# [TASK REQUIREMENTS]
According to the text on implementing sinpi() and cospi(), which company first introduced these functions into the C standard math library as an extension?

Implementation of sinpi() and cospi() using standard C math library

Question

The function sinpi(x) computes sin(πx), and the function cospi(x) computes cos(πx), where the multiplication with π is implicit inside the functions. These functions were initially introduced into the C standard math library as an extension by Sun Microsystems in the late 1980s. IEEE Std 754™-2008 specifies the equivalent functions sinPi and cosPi in section 9.

There are numerous computations where sin(πx) and cos(πx) occur naturally. A very simple example is the Box-Muller transform (G. E. P. Box and Mervin E. Muller, "A Note on the Generation of Random Normal Deviates". The Annals of Mathematical Statistics, Vol. 29, No. 2, pp. 610 - 611), which, given two independent random variables U₁ and U₂ with uniform distribution, produces independent random variables Z₁ and Z₂ with standard normal distribution:

Z₁ = √(-2 ln U₁) cos (2 π U₂)
Z₂ = √(-2 ln U₁) sin (2 π U₂)

# [DATA EXCERPT]

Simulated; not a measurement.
{"formula": "ThO2", "space_group": "Fm-3m", "property": "a first look at the mean thermal expansion and, from orthorhombic up, each axis's", "method": {"name": "quasi-harmonic phonons in a learned potential, starting from the crystal as relaxed in r²SCAN", "program": "the learned potential PET-OMat", "settings": {"potential": "PET-OMat"}, "run_in": "PET-OMat", "by_quantity": ["bulk modulus: PET-OMat, Reuss's bound at 300 K, on a structure that the potential relaxed and DFT didn't", "Grüneisen parameter, linear thermal expansion: PET-OMat, quasi-harmonic to first order, on a structure that the potential relaxed and DFT didn't, at 300 K", "heat capacity: PET-OMat, quasi-harmonic to first order, at constant pressure, on a structure that the potential relaxed and DFT didn't, at 300 K", "mean linear thermal expansion: PET-OMat, quasi-harmonic to first order, on a structure that the potential relaxed and DFT didn't"], "in_general": "The potential, not DFT, relaxes the crystal, whose phonons are calculated with it pulled and pushed. Grüneisen's relation gives the expansion, at the volume of 0 K. A potential's phonons can change erratically with strain. Which axis expands most is often wrong. The potential gives the forces and stresses. Our own scripts relax the crystal and take its compliance and force constants by finite differences, phonopy interpolates those, and the scripts sum over the modes.", "caveats": ["This first-order formula was chosen here over the full quasi-harmonic one because it matched measured expansions better, and this crystal may have been among those compared."]}, "notes": ["Thermal expansion, quasi-harmonic to first order, in the learned potential PET-OMat, which learned PBE. The potential itself relaxed the crystal, to 14.78 Å³ per atom, and every value here is for that structure, which DFT didn't relax. The phonons are on a dense mesh, with the crystal pulled and pushed a little. It leaves out electrons, spins, defects, melting and other changes of phase, and any anharmonicity beyond the modes' shift with strain."], "structure": {"cell": {"a": 5.602}, "sites": [["Th", "4a", 0, 0, 0], ["O", "8c", 0.25, 0.25, 0.25]], "relaxed_in": "r²SCAN", "starting_structure": "a measured one from the Crystallography Open Database"}, "values": {"mean_linear_thermal_expansion_at_300_K_by_a_learned_potential_in_10⁻⁶/K": 9.4, "mean_linear_thermal_expansion_from_300_to_1000_K_by_a_learned_potential_in_10⁻⁶/K": 10.5, "mean_Grüneisen_parameter_at_300_K_by_a_learned_potential": 2.18, "thermal_pressure_coefficient_at_300_K_by_a_learned_potential_in_MPa/K": 5.04, "Reuss_bulk_modulus_at_300_K_by_a_learned_potential_in_GPa": "175.0 (and 182.0 at 0 K without vibrations)", "heat_capacity_at_constant_pressure_at_300_K_by_a_learned_potential_in_J/(K·mol_of_atoms)": 21.1, "thermal_expansion_along_a_at_300_K_by_a_learned_potential_in_10⁻⁶/K": 9.4, "thermal_expansion_along_b_at_300_K_by_a_learned_potential_in_10⁻⁶/K": 9.4, "thermal_expansion_along_c_at_300_K_by_a_learned_potential_in_10⁻⁶/K": 9.4}, "notes_on_the_results": {"notes": ["At 300 K the mean linear coefficient is 9.4 × 10⁻⁶/K. The mean coefficient is 4.6 at 100 K, 8.1 at 200 K, 10.0 at 400 K, 10.4 at 500 K, 10.6 at 700 K, 10.8 at 1000 K and 10.9 at 1300 K, and averages 10.5 from 300 to 1000 K. The modes and the stiffness are kept as at 0 K, so a real crystal's coefficient usually rises further when hot.", "At 300 K the coefficient is the mean Grüneisen parameter, 2.18, times the heat capacity, 2.32 J/(K cm³), over three times the bulk modulus, 178.2 GPa by Reuss's bound, all at the volume that zero-point motion gives at 0 K. The first two multiply to the thermal pressure coefficient, by which the pressure rises at fixed volume: 5.04 MPa/K.", "The lowest third of the modes, at 121 cm⁻¹ on average and with 95% of their kinetic energy on Th, have a Grüneisen parameter of 2.27, and add 3.8 × 10⁻⁶/K to the mean coefficient. For the middle third (291 cm⁻¹, 96% on O) those are 2.69 and 4.0, and for the highest (462 cm⁻¹, 99% on O) 1.40 and 1.6.", "Zero-point motion changes the static crystal's volume by +0.62%, and warming to 300 K by a further +0.52%. That takes the bulk modulus from the static crystal's 182.0 GPa to 175.0. The heat capacity at 300 K is 20.7 J/(K·mol of atoms) at constant volume, and 21.1 at constant pressure."]}, "run_times": {"this_calculation": ["The learned potential PET-OMat, relaxation (3 atoms): 8 s on 4 vCPUs (Intel Xeon).", "The learned potential PET-OMat, relaxation, and quasi-harmonic phonons in supercells (3-atom unit cell): 27 s on 4 vCPUs (Intel Xeon).", "Together these used 2.3 vCPU-minutes."]}}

# [ANSWER TO THE EXERCISE]
Sun Microsystems